Implied FY27 revenue & margin:
At 23–25% growth, FY27 revenue could be roughly ₹1,550–1,575 Cr.
Similar margins as FY26
Order book visibility — strongest part of the outlook.
As on 31 Mar 2026, unexecuted order book stood at ₹ 1,083 crore, representing a 35 % YoY growth
Proflex division accounted for 20% (₹212 crore)
Phenix division accounted for 80% (₹871 crore)
Within the Phenix, export orders were ₹279crore
Management said the existing order book and visible pipeline provide strong future execution visibility.
Export outlook
Exports remain the key margin and growth lever.
Focus on North America, supported by Sanand’s AISC certification for the US and CWB certification for Canada.
25% reduction in US sectoral import tariff should improve competitiveness and traction.
The earnings call was not all rosy. Management said US order closures have become slower due to inflationary pressures, so they want to balance margin improvement with building a good order book.
H1 vs H2 outlook
FY27 is likely to be H2-heavy. MBEL warned:
Q1 may be softer due to labor availability constraints.

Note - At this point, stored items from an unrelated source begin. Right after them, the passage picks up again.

r2SCAN+rVV10 run on CaBi2O4 [C2/m] finished: formation energy = -1.90 eV atom⁻¹
r2SCAN+rVV10 run on KNaS2O7 [P-1] finished: formation energy = -1.83 eV atom⁻¹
Computed values

BiTeCl (space group P6$_{3}$mc), freestanding sheet, 3 layers by HSE06@PBE (remark: doubtful) -> E$_{vac}$ − E$_{CBM}$ 3.86 eV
Simulation summary

With r2SCAN+rVV10, we obtain for ZnThBr6 (C2/m) a theoretical smallest direct gap of 3.328 eV.
Calculations on Ca2AuSb (Fm-3m) with r²SCAN yield an average volume per atom of 26.4 A^3/atom.
With GGA-PBEsol, we obtain for Nb2Pt (I4/mcm) (+1.6% biaxial strain in the (001) plane) a lowest Γ-point phonon frequency excluding acoustic modes (imaginary reported as negative) of 84.34 cm^-1.
Calculations on ScSbSe (P4/nmm) with MACE-MPA-0 (machine-learned potential) (remark: without LO-TO splitting) yield a maximum zone-center phonon frequency (no LO-TO splitting) of 208 cm^-1.
With GGA-PBEsol, we obtain for Mn3Fe2 (P4/mmm) an elastic stiffness coefficient c13 of 216.4 GPa, an elastic stiffness coefficient c33 of 294.9 GPa, an elastic stiffness coefficient c44 of 167.3 GPa, a maximum spin magnetic moment on a single atom of 1.747 μB, a VRH Poisson's ratio of 0.319 and a polycrystalline longitudinal elastic wave velocity v_l of 6.588 km/s.
Calculations on In3GaAl2Sb6 (Cm) with r2SCAN+SOC (remark: doubtful: it includes the strain energy of another functional's geometry) yield a formation energy from the elements of -0.24 eV atom⁻¹.
Calculations on RbSrCO3F (P-6m2) (on the lattice of KSrCO3F) with MS2 (remark: doubtful) yield a m_h* (harmonic average over directions) of 2.000 mₑ.
With MACE-MPA-0 (machine-learned potential), we obtain for TaWAl (Fmm2) a bulk modulus K of 191 GPa.
With PBEsol+D3, we obtain for SrGaAlS4 (P4/nbm) a formation energy from the elements of -1.51 eV atom⁻¹.
With GGA-PBEsol, we obtain for brownmillerite Sr2In2O5 (Ima2) (+1.6% uniaxial strain along [100]) (remark: doubtful) a static dielectric constant of 14.4.
With GGA-PBEsol, we obtain for SnGe6Si (P3m1) (at 1.5 GPa) an average volume per atom of 23.3 A^3/atom.
With WC, we obtain for NbVF6 (I4/mmm) (under biaxial strain of +3% in the (001) plane) a magnetic moment per atom of 0.00 μ_B/atom.
With OFR2, we obtain for K2NaIrH6 (Fm-3m) (+1.6% biaxial strain in the (110) plane, other dimensions held) an E_strain of 1.546 meV per atom and an average in-plane stress (tensile positive) of 1.375 GPa.
With r²SCAN, we obtain for Co4Ti3Fe (Im-3m) (remark: without LO-TO splitting) a maximum zone-center phonon frequency (no LO-TO splitting) of 315 cm^-1.
Calculations on AgInGa4S4Se4 (P-42m) with HSE06 yield a unit-cell edge length a of 5.388 Å, a length of lattice vector c of 11.82 Å, a crystallographic density D_x of 4.575 g/cm3, a mean nearest-neighbour (NN) spacing of 2.401 Å, a minimum distance from In to its nearest neighbors of 2.477 Å and a longest In bond length in the first coordination shell of 2.477 Å.
With SevenNet-l3i5 (machine-learned potential), we obtain for CuSnAsSe (R3m) (on the lattice of CuGeAsSe) (remark: without LO-TO splitting) a maximum zone-center phonon frequency (no LO-TO splitting) of 247 cm^-1.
We ran a mean-field microkinetic model on rev-vdW-DF2 (worse than guessing on published processes) on thermal ALD of iridium films on Ir(111) from IrCl3, with H2O as the second reactant (doses: 10 Pa for 2 s then 100 Pa for 10 s, with 5 s purges) (remark: this model missed its lab check; whether it grows is reversed if a metal atom can join or leave the film with one halogen; no growth of Ir, with solid IrO2 favoured; that may be false, as this functional puts deposition too far uphill; not yet steady; growth may be false, as a reactant would probably just condense) and found that its net Ir deposition per ALD cycle at 200 °C is 0.026 atoms/nm².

| Formula | Space group | Theory | Mean distance between the platinum site and the 12 closest atoms [Å] |
|---|---|---|---|
| Cu3PtZn | C2/c | DFT-r2SCAN | 2.623 |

[PBEsol] 4H-SiC, Mnᵢ center, 4H structure, net charge +1: separation between the manganese atom and each of its 3 nearest silicon atoms = 2.11 angstrom, Mn–Si bond-stretching force constant (3 nearest Si neighbours) = 13.4 eV/Å², separation between the manganese atom and each of its 3 nearest carbon atoms = 2.14 angstrom, Mn–C bond-stretching force constant (3 nearest C neighbours) = 7.4 eV/Å², interatomic distance r between Mn and its 4th–6th closest C atoms = 2.21 angstrom, Mn–C stretching force constant for the 4th to 6th nearest C atoms = 4.1 eV/Å²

According to HISS, tetragonal O1 S1 Th1 (P4/nmm) (r2SCAN-optimized structure) has a calculated E_gap of 2.52 eV. In the lab, it shows a band gap of 2.22 eV (single crystal, single-crystal optical absorption).
At the revPBE level, monoclinic Ba2 O15 P5 Rb1 (Pc) shows a calculated E_gap of 5.23 eV.
At the HSEsol level, YAP (YAlO3) shows a calculated E_gap of 7.42 eV.
According to MS2, Tl2S (R3) has a calculated E_gap of 0.99 eV. Measurements on Tl2S (R3) find a band gap of 1.12 eV (anti-CdI2-type superstructure, optical absorption).
According to G0W0@HSE06 with spin-orbit coupling, MnI2 (P-3m1) (on the r2SCAN+U+rVV10 structure) has a calculated E_gap of 4.16 eV. Experimentally, MnI2 (P-3m1) has a band gap of 4.4 eV (film, 1 layer, scanning tunnelling microscopy and spectroscopy).
At the optB88-vdW level, alunite (KAl3(SO4)2(OH)6) shows a calculated E_gap of 5.65 eV.
According to DFT-HSE06, monoclinic B1 Li1 O3 Sr1 (P21/c) (r2SCAN-optimized structure) has a calculated E_gap of 6.23 eV. Measurements on B1 Li1 O3 Sr1 (P21/c) find an optical gap of 5.81 eV (powder, sol-gel phosphor host, Gd-doped samples studied, diffuse reflectance).
According to HSE06+D3, CaMgSiO4 olivine has a calculated E_gap of 6.70 eV.
According to revPBE+D3, CaZnOS (P63mc) has a calculated E_gap of 3.00 eV. As measured, CaZnOS (P63mc) has a band gap of 4.27 eV (powder, diffuse reflectance).
At the RPBE level, orthorhombic Ga2 Ge1 Na2 S6 (Fdd2) shows a calculated E_gap of 2.58 eV. In experiments on Ga2 Ge1 Na2 S6 (Fdd2), the band gap is 3.1 eV (orthorhombic).
At the r²SCAN+D4 level, mixed-valence perovskite CsAuBr3 shows a calculated E_gap of 0.57 eV. In the lab, it shows a band gap of 1.6 eV (optical measurement).
According to DFT-HSE06, gamma-AgI has a calculated E_gap of 2.51 eV. In experiments on it, the band gap is 2.8 eV (zincblende).
According to CAM-B3LYP, jalpaite Ag3CuS2 (r2SCAN-optimized structure) has a calculated E_gap of 3.52 eV. As measured, it has an optical gap of 1.05 eV (at room temperature, by diffuse reflectance, on a powder).
At the DFT-HSE06 level, monoclinic Cd1 Ge2 Na2 S6 (Cc) shows a calculated E_gap of 3.48 eV.
At the rev-vdW-DF2 level, orthorhombic Cs1 Dy1 Te3 Zn1 (Cmcm) (remark: 4f levels left out) shows a calculated E_gap of 1.28 eV. Experiment gives it a band gap of 2.12 eV (approximate value).
At the B3LYP level, α-BeSO4 shows a calculated E_gap of 9.17 eV.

Q2 may be impacted by monsoon.
Iran conflict may cause short-term execution delays and margin pressure.
They specifically asked investors to judge the business on a full-year basis, not quarter by quarter.
For FY27, the key question is not whether revenue can grow. MBEL has order book support. The key question is whether MBEL can deliver 25% growth while holding ~12.5–13% EBITDA margin and keeping CFO positive.
7. Valuation Analysis — M&B Engineering
7.1 Valuation Snapshot
Current Market Price — ₹286.6
Market cap — ₹ 1,637.9 Cr
MBEL looks reasonably valued, not expensive — but not a screaming bargain unless FY27 guidance is delivered .
EV/EBITDA still looks reasonable even conservatively.
For a company guiding ~25% revenue growth, with export scale-up, order book visibility and a net-cash balance sheet, 14x FY27E P/E is not expensive.
Sensitivity — margin matters more than revenue
Stock is not very sensitive to revenue guidance, because 25% growth is already assumed. The real upside comes if PAT margin improves from 7.35%. The real downside comes if margin slips below 7%.
7.2 Opportunities at Current Valuation
Reasonable valuation with execution upside
Not deep value because FY26 cash flow was weak and management has not given FY27 margin guidance.
The rerating trigger is simple: deliver 25% growth + hold 12.5–13% EBITDA margin + turn CFO positive.
Valuation is not demanding for 20–25% growth
Export scale-up can change the margin profile
Exports are still only ~13% of revenue, so there is room to scale.
Sanand is a key advantage because it is India’s only PEB manufacturing unit with both AISC and CWB certifications, supporting US and Canada access.
If North America scales from ~13% revenue share toward 18–20%, MBEL can get both revenue growth and better realization. That can support EBITDA margin recovery, provided freight / FX / tariffs don’t offset the benefit.
8.3 Risks at Current Valuation
The market is probably discounting three risks:
Margins are not guided for FY27.
Management refused margin guidance because of steel-price inflation, freight volatility, FX and geopolitical uncertainty.FY26 cash conversion was weak.
PAT was healthy, but operating cash flow was negative due to working-capital absorption. So valuation should not be judged only on P/E.FY27 capex is high.
Management guided for around ₹100 Cr capex in FY27, including Sanand expansion, part Cheyyar expansion and regular capex.
US order closures have slowed
US order closures have become “longish” due to inflationary pressure. They are trying to balance margin improvement and order-book creation.
If US orders take longer to convert, FY27 export revenue may disappoint. That would reduce the margin-upside narrative.
Return ratios may normalize lower
With ₹100 Cr capex in FY27, ROCE may remain under pressure unless revenue ramps quickly and margins stabilize.
The stock is cheap only if FY27 earnings scale. If PAT stays near ₹90–100 Cr, current valuation becomes ordinary, not cheap.
Risk is moderate, not high — but very margin-sensitive.